The real-life stories here should be enough to bring tears to the eyes of those opposite, those who are scoffing now at the fact that this stuff is unacceptable. I'll give you an example. A Brisbane man named Gordon Chalmers was an academic, a teacher who connected well with his students. He's alleged to have committed 931 offences against children. His tactics were explained by the police officers involved in that case. He'd pretend online that he was Justin Bieber and strike up a conversation with children—girls as young as 13. One hundred and fifty-seven children fell into his trap. But he wasn't Justin Bieber. He was a polite, bookish, 42-year-old husband and a father of two who allegedly sent messages in the voice of Justin Bieber. He listened. He was a friend to those children online. Then, after isolating them and turning them to distrusting their parents, he'd ask for a naked selfie or a brief pornographic act. He convinced those children to do things they would never have done otherwise, and then, once he had that digital image or video in his hand, he would use it to blackmail them into real-life abhorrent acts. This isn't in any way unique.

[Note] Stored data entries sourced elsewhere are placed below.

Cu -3.981 -5.919 0.02
Cu 0.045 -1.868 -0.014
Cu 3.975 -13.965 0.057
Se 0.241 -20.141 1.147
Se -3.66 -8.051 1.146
Se 4.275 -16.067 1.156
Se -3.751 -16.033 1.182
S -4.142 -12.052 1.247
Se 0.275 -12.058 1.172
S 3.753 -12.031 1.197
S -0.182 -8.026 1.22
Se 0.321 -4.012 1.186
S -0.218 -16.058 1.268
Si -1.943 -16.143 2.549
Si -5.838 -11.95 2.544
Cd -1.948 -11.858 2.541
Cd 1.982 -8.188 2.522
Cd 2.011 -16.056 2.574
Si 2.083 -12.059 2.587
Cd 5.845 -12.025 2.602
Si -1.867 -8.005 2.587
Se -1.941 -14.232 4.039
Se 2.092 -10.298 4.063

Si in place of one Cu atom (Cd6Cu11S6Se18Si7, charge +2, atomic moments summing to 0.7 μB), relaxed in r2SCAN:
48
Lattice="3.9344 -8.0222 -5.3699 4.0626 -8.0222 5.3594 -7.997 -8.0222 0.0105" pbc="T T T"
S -0.262 -12.053 -4.149
S 3.703 -8.072 -4.071
Cd -1.976 -16.041 -2.768
Si -1.897 -12.08 -2.76
Cd 1.939 -12.01 -2.797
Si 1.956 -8.048 -2.713
Se 2.071 -14.232 -1.366
Se -1.999 -10.269 -1.383
Se -2.025 -18.265 -1.345
Se 2.039 -17.806 -1.325
Se -1.968 -13.849 -1.315
Se 6.036 -13.829 -1.308
Se -5.96 -9.784 -1.317
Se 1.982 -9.839 -1.302
Se 2.022 -6.238 -1.328
Se -1.97 -5.825 -1.328
Si 0.113 -22.151 -0.058
Cu -0.016 -17.936 -0.092
Cu 4.012 -18.175 -0.004
Cu 0.061 -14.188 -0.034
Cu -3.993 -13.932 0.006
Cu -3.968 -10.127 0.005
Cu 3.962 -10.133 0.015
Cu -0.048 -9.938 0.025
Cu 0.006 -6.131 0.001
Cu -3.984 -5.912 0.006
Cu 0.017 -1.89 0.006
Cu 3.992 -13.966 0.076
Se 0.31 -12.075 1.147
Se 0.244 -20.039 1.185
S -0.192 -16.084 1.198
Se 4.264 -16.084 1.189
Se -3.735 -16.044 1.176
S -4.194 -12.035 1.209
S 3.792 -12.039 1.231
Se -3.69 -8.025 1.175
S -0.187 -8.034 1.228
Se 0.292 -4.028 1.187
Cd -1.966 -11.832 2.434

This is the reality that parents face now.

I'm proud of the work this government's been doing to try and help parents understand what they need to do to protect their children and the role that every parent must play in being vigilant, making sure they know not just what their children are doing online but the ins and outs of how those programs and apps are used. But this isn't a problem that's going away, and this government is prepared to fight it every day of the week.